Time and distance force themselves upon us as we grow up and go out into the real world. Sometimes that person that used to be your everything turns into a nobody, and the saddest part is it happens in the blink of an eye. One day your with them laughing and playing, telling them every detail of your day, and, next thing you know, two years have gone by. You don’t know if they’re in a relationship, if they have a job, how their family is, or what they do for fun now. It’s quite surprising how much you can miss in a person’s life in only a matter of a year.
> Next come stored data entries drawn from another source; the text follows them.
ring-opening reaction of cyclo[C(C)CHCHC(CC)CHCH]* to adsorbed CHCHC(CC)CHCHCC over Ru(0001) / harmonic transition-state theory on RPBE//rev-vdW-DF2 / decadic logarithm of the forward rate coefficient in s⁻¹ at 200 °C: 0.8 / decadic logarithm of the forward rate coefficient in s⁻¹ at 300 °C: 3.1 / decadic logarithm of the forward rate coefficient in s⁻¹ at 400 °C: 4.7 / 300 °C reverse rate constant, log10(k/s⁻¹): 7.1
splitting of MoO(CH3)Cl* into co-products MoOCl* and CH3* on the (110) face of molybdenum / harmonic transition-state theory on RPBE//rev-vdW-DF2 (remark: an earlier saddle may be higher) / decadic logarithm of the forward rate coefficient in s⁻¹ at 200 °C: 12.1 / decadic logarithm of the forward rate coefficient in s⁻¹ at 300 °C: 12.1 / decadic logarithm of the forward rate coefficient in s⁻¹ at 400 °C: 12.2 / log10 of the reverse rate constant in s⁻¹ at 300 °C, per site at unit coverages: 6.6
reaction Cu(hfac)2* + O* → Cu(CF3C(O)CC(CF3)O)(hfac)* + OH* on Cu(111), hfac: hexafluoroacetylacetonate / harmonic transition-state theory on r²SCAN+rVV10//rev-vdW-DF2 (remark: the same calculation in rev-vdW-DF2 missed its lab check on barriers) / log10(kf/s⁻¹) at 200 °C, per site at unit coverages: 6.7 / log10(kf/s⁻¹) at 300 °C, per site at unit coverages: 7.8 / log10(kf/s⁻¹) at 400 °C, per site at unit coverages: 8.6 / log10 of the reverse rate constant in s⁻¹ at 300 °C, per site at unit coverages: 3.9
surface reaction CCHCHCHCHO* + O* ⟶ CCHCHCHCO* + OH* on the Rh(211) slab / harmonic transition-state theory on RPBE//rev-vdW-DF2 / log10(kf/s⁻¹) at 200 °C, per site at unit coverages: -2.4 / log10(kf/s⁻¹) at 300 °C, per site at unit coverages: 0.3 / log10(kf/s⁻¹) at 400 °C, per site at unit coverages: 2.2 / log10 of the reverse rate constant in s⁻¹ at 300 °C, per site at unit coverages: -3.6
conversion of surface-bound cyclo[C(CH2)CHCHCHCH] to cyclo[C(CH)CHCHCHCH] by O adatoms, with OH* as co-product, on Ir(111) / harmonic transition-state theory on optB88-vdW//rev-vdW-DF2 (remark: the same calculation in rev-vdW-DF2 missed its lab check on barriers) / log10(kf/s⁻¹) at 200 °C, per site at unit coverages: -2.4 / log10(kf/s⁻¹) at 300 °C, per site at unit coverages: 0.3 / log10(kf/s⁻¹) at 400 °C, per site at unit coverages: 2.2 / log10 of the reverse rate constant in s⁻¹ at 300 °C, per site at unit coverages: 8.3
reaction TaCp(NH)(CO)2* → TaCp(NH)(CO)* + CO* on N-terminated ε-TaN(10-11) / harmonic transition-state theory on rev-vdW-DF2 (remark: this method missed its lab check on barriers) / decadic logarithm of the forward rate coefficient in s⁻¹ at 200 °C: 8.8 / decadic logarithm of the forward rate coefficient in s⁻¹ at 300 °C: 9.4 / decadic logarithm of the forward rate coefficient in s⁻¹ at 400 °C: 9.9 / log10 of the reverse rate constant in s⁻¹ at 300 °C, per site at unit coverages: 8.2
elementary step cyclo[C(CH2CH3)(SiI2)CHCHCHCH]* → C5H4Et* + SiI2* on the NiSi(111) surface terminated by both nickel and silicon / harmonic transition-state theory on RPBE//rev-vdW-DF2 / decadic logarithm of the forward rate coefficient in s⁻¹ at 200 °C: 9.0 / decadic logarithm of the forward rate coefficient in s⁻¹ at 300 °C: 9.9 / decadic logarithm of the forward rate coefficient in s⁻¹ at 400 °C: 10.5
loss of one H atom from adsorbed Ti(NH)Cl to the N/Ti-terminated TiN(100) surface, leaving TiNCl* and H* / harmonic transition-state theory on RPBE//rev-vdW-DF2 (remark: the barrier may be too low, as DFT didn't follow the whole path) / decadic logarithm of the forward rate coefficient in s⁻¹ at 200 °C: 3.1 / decadic logarithm of the forward rate coefficient in s⁻¹ at 300 °C: 4.8 / decadic logarithm of the forward rate coefficient in s⁻¹ at 400 °C: 5.9 / log10 of the reverse rate constant in s⁻¹ at 300 °C, per site at unit coverages: 11.6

Curiosity will take over every once in a while and you’ll send a few texts to re-cap, or have a phone call about the most recent news in their life, but after that you just go on about your day as if everything were normal; which it is. Normalcy to you now entails them not being a daily part in your life. It’s something you never ever could have saw coming or thought would happen, but it does. It’s really scary because, looking back, you realize all the time that goes by and how little you know about them and then remember that they know just as little about you. Someone that used to be attached to your hip has turned into a phone call every five months. You become nostalgic at first, remembering all those nights you stayed up until 4a.m. talking, and that time you brought them to an awkward family gathering you didn’t want to have to face alone. Next, sadness sinks in. You feel guilty for not keeping in touch. It upsets you that you actually have no idea if they are happy or not when you used to know their happiness by the hour. Their life has changed, but so has yours.
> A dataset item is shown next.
Calculated properties

The (001) surface plane of Zr6Ru5Pd (#71) (20.7 Å film) was studied in r²SCAN+rVV10, where its mean density of states in a window of roughly ±0.2 eV centred on E_F equals 0.634 states/eV per atom. Within vdW-DF2, a thin (101)-oriented layer of Ti3Ir2Pt (about 11 Å thick ({301} on the underlying tetragonal axes), with Rh for the outermost Ir) is found to have a mean density of states in a window of roughly ±0.2 eV centred on E_F of 1.022 states/eV per atom. The (001) surface plane of NbPtAu (#63) (6.9 Å film) was studied in MS1, where its mean density of states in a window of roughly ±0.2 eV centred on E_F equals 1.189 states/eV per atom. Within OFR2, the (110) surface plane of Ti3GaC (#12) (11.8 Å film) is found to have a mean density of states in a window of roughly ±0.2 eV centred on E_F of 0.769 states/eV per atom. The (100) surface plane of V5Si (#65) (8.1 Å film) was studied in MVS, where its mean density of states in a window of roughly ±0.2 eV centred on E_F equals 0.835 states/eV per atom. The (100) surface plane of PdTi2Ge2 (#127) (12.8 Å film) was studied in DFT (PBEsol), where its mean density of states in a window of roughly ±0.2 eV centred on E_F equals 0.879 states/eV per atom. A freestanding sheet of GeSeTe (#25) (1 layer) was studied in r²SCAN+rVV10 (remark: doubtful), where its mean density of states in a window of roughly ±0.2 eV centred on E_F equals 0.239 states/eV per atom. GaAlNAs (Pmn21) was studied in DFT (PBEsol), where its mean density of states in a window of roughly ±0.2 eV centred on E_F equals 0.078 states/eV per atom, its modulus of rigidity (Hill average) equals 59.39 GPa, its Young's modulus (Voigt–Reuss–Hill average) equals 150.7 GPa, its Poisson's ratio (Hill) equals 0.269, its empirically estimated Vickers hardness equals 8.968 GPa and its aggregate compressional wave velocity V_P equals 6.141 km s⁻¹. The (010) surface plane of La6PAs5 (#12) (19.4 Å film) was studied in r2SCAN meta-GGA, where its mean density of states in a window of roughly ±0.2 eV centred on E_F equals 0.148 states/eV per atom. Within DFT (PBEsol), the (0001) surface plane of Co4Ni3 (#176) (4.0 Å film) is found to have a mean density of states in a window of roughly ±0.2 eV centred on E_F of 1.139 states/eV per atom, a spin polarization around the Fermi energy of -75.35 % and a largest local spin magnetic moment μ_spin of 1.825 μB. Within r²SCAN+SOC, the (001) surface of BaIn3Bi2 (C2/m) (7.9 Å film) (remark: doubtful) is found to have a mean density of states in a window of roughly ±0.2 eV centred on E_F of 0.406 states/eV per atom. The (001) surface plane of MgNi4As2 (#136) (5.5 Å film) was studied in DFT (PBEsol), where its mean density of states in a window of roughly ±0.2 eV centred on E_F equals 0.824 states/eV per atom. The (100) surface plane of ordered Ga0.5Al0.5As (#44) (9.3 Å film) was studied in DFT-LDA (remark: doubtful), where its mean density of states in a window of roughly ±0.2 eV centred on E_F equals 0.178 states/eV per atom. The (100) surface plane of TiAl6 (#12) (4.7 Å film) was studied in TM (remark: doubtful), where its mean density of states in a window of roughly ±0.2 eV centred on E_F equals 0.613 states/eV per atom. Within HSE06 hybrid DFT, a thin (100)-oriented layer of ZrAuCu (about 8 Å thick, with Ag for the outermost Au) is found to have a mean density of states in a window of roughly ±0.2 eV centred on E_F of 0.403 states/eV per atom. Within HSE06 hybrid DFT, Sc4IrCo2 (#166) is found to have a mean density of states in a window of roughly ±0.2 eV centred on E_F of 0.557 states/eV per atom.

Something I think we all overlook is the pure idea that, sometimes in life, you have to make sacrifices. You will not be able to stay in touch with every single person on your high school lacrosse team, you will not speak to your, once thought to be, love of your life, and you may even find it hard to stay in contact with an old best friend. Everyone is doing different things and are in completely different areas of their lives, and that’s okay. We all grow up, we all get lost, and we find ourselves again…sometimes even better than the person we were before. Enjoy the time you have now with the people that mean the most to you. Make the relationships mean something while they’re still alive. Remember that just because you may not love the person you used to right now, doesn’t mean you never did and just because you might have drifted, doesn’t mean you can’t mend.